The Ghana COCOBOD has served notice it will supply about thirty thousand metric tonnes of cocoa beans to the Cocoa Processing Company (CPC) within the next few weeks to sustain the operations of the company.
The CEO of COCOBOD, Joseph Boahen Aidoo who disclosed this also said the plan is to make the CPC viable and enable it pay the outstanding debts owed its suppliers and banks.
Currently the CPC is indebted to the Ghana COCOBOD to the tune of about 50 million dollars while it owes some syndicated banks another 20 million dollars.
The workers of CPC have pushed that the company be delisted from the Ghana Stock Exchange to turnaround the fortunes of the company.

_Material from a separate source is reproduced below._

0.224, 0.3188, 0.5247], ["O", 0.3281, 0.4777, 0.8879], ["O", 0.0682, 0.688, 0.7449], ["O", 0.2525, 0.0867, 0.5818], ["O", 0.996, 0.1841, 0.8658], ["O", 0.6179, 0.8259, 0.6314], ["O", 0.2801, 0.5059, 0.6442], ["O", 0.1918, 0.3951, 0.9473], ["Ti", 0.6986, 0.156, 0.6409], ["O", 0.1167, 0.3831, 0.6035], ["Ti", 0.7173, 0.3907, 0.5805], ["O", 0.3265, 0.1779, 0.8229], ["Y", 0.1303, 0.8577, 0.8724], ["O", 0.8166, 0.0385, 0.6454], ["O", 0.4835, 0.6062, 0.7829], ["Y", 0.8665, 0.4903, 0.8021], ["Ti", 0.8506, 0.1743, 0.8451], ["O", 0.8547, 0.2692, 0.4694], ["Ti", 0.2926, 0.5933, 0.6948], ["Ti", 0.2819, 0.2199, 0.9456], ["Ti", 0.3371, 0.8551, 0.6556], ["O", 0.9972, 0.6142, 0.666], ["Ti", 0.5467, 0.8013, 0.5825], ["O", 0.0921, 0.1234, 0.7912], ["O", 0.7398, 0.6442, 0.6502], ["O", 0.5535, 0.2535, 0.8104], ["O", 0.0368, 0.4804, 0.891], ["O", 0.1695, 0.8879, 0.9407], ["O", 0.6209, 0.6369, 0.4706], ["O", 0.1281, 0.1079, 0.4558], ["O", 0.8166, 0.2957, 0.8122], ["O", 0.8779, 0.5064, 0.4654], ["O", 0.0282, 0.0471, 0.6221], ["O", 0.1538, 0.1665, 0.9782], ["Ti", 0.5955, 0.6988, 0.6658], ["Ti", 0.1491, 0.4323, 0.553], ["Ti", 0.9664, 0.6221, 0.4994], ["O", 0.3017, 0.7119, 0.7436], ["Ti", 0.0194, 0.5495, 0.7239], ["Y", 0.5645, 0.0942, 0.9101], ["O", 0.8383, 0.7364, 0.4873], ["O", 0.4878, 0.3639, 0.7431], ["O", 0.7069, 0.1999, 0.873], ["O", 0.215, 0.9381, 0.7565], ["Ti", 0.181, 0.0973, 0.6274], ["O", 0.5678, 0.4426, 0.5786], ["O", 0.9303, 0.3158, 0.9522], ["O", 0.6287, 0.0965, 0.4632], ["O", 0.2517, 0.7111, 0.896], ["Ti", 0.9097, 0.9563, 0.5956], ["O", 0.3574, 0.0803, 0.9467], ["Ti", 0.1842, 0.4084,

Although CPC is currently under-utilizing its 54,000 metric tonnes capacity, Mr. Boahen Aidoo explains to Citi Business News he is hopeful the new plans to be agreed on with the management of the CPC, should revamp the cocoa processor and entire cocoa industry.
Delist CPC from Ghana Stock Exchange
The workers of the Cocoa Processing Company (CPC) during a visit to the company by the Board Chairman of COCOBOD, Hackman Owusu Agyeman, appealed to government to delist the company from the Ghana Stock Exchange(GSE) due to its dwindling performance over the years.
According to them, it will be financially viable for government to delist and control the company since it is the majority shareholder.
Currently, COCOBOD owns about 57 percent of the shares, while the Ministry of Finance owns about 26 percent, with SSNIT controlling about 11 percent.
The remaining shares which is less than 10 percent is owned by individuals.
CPC which produces Ghana’s flagship chocolate, the Golden Tree brands has been performing poorly on the bourse for some time now.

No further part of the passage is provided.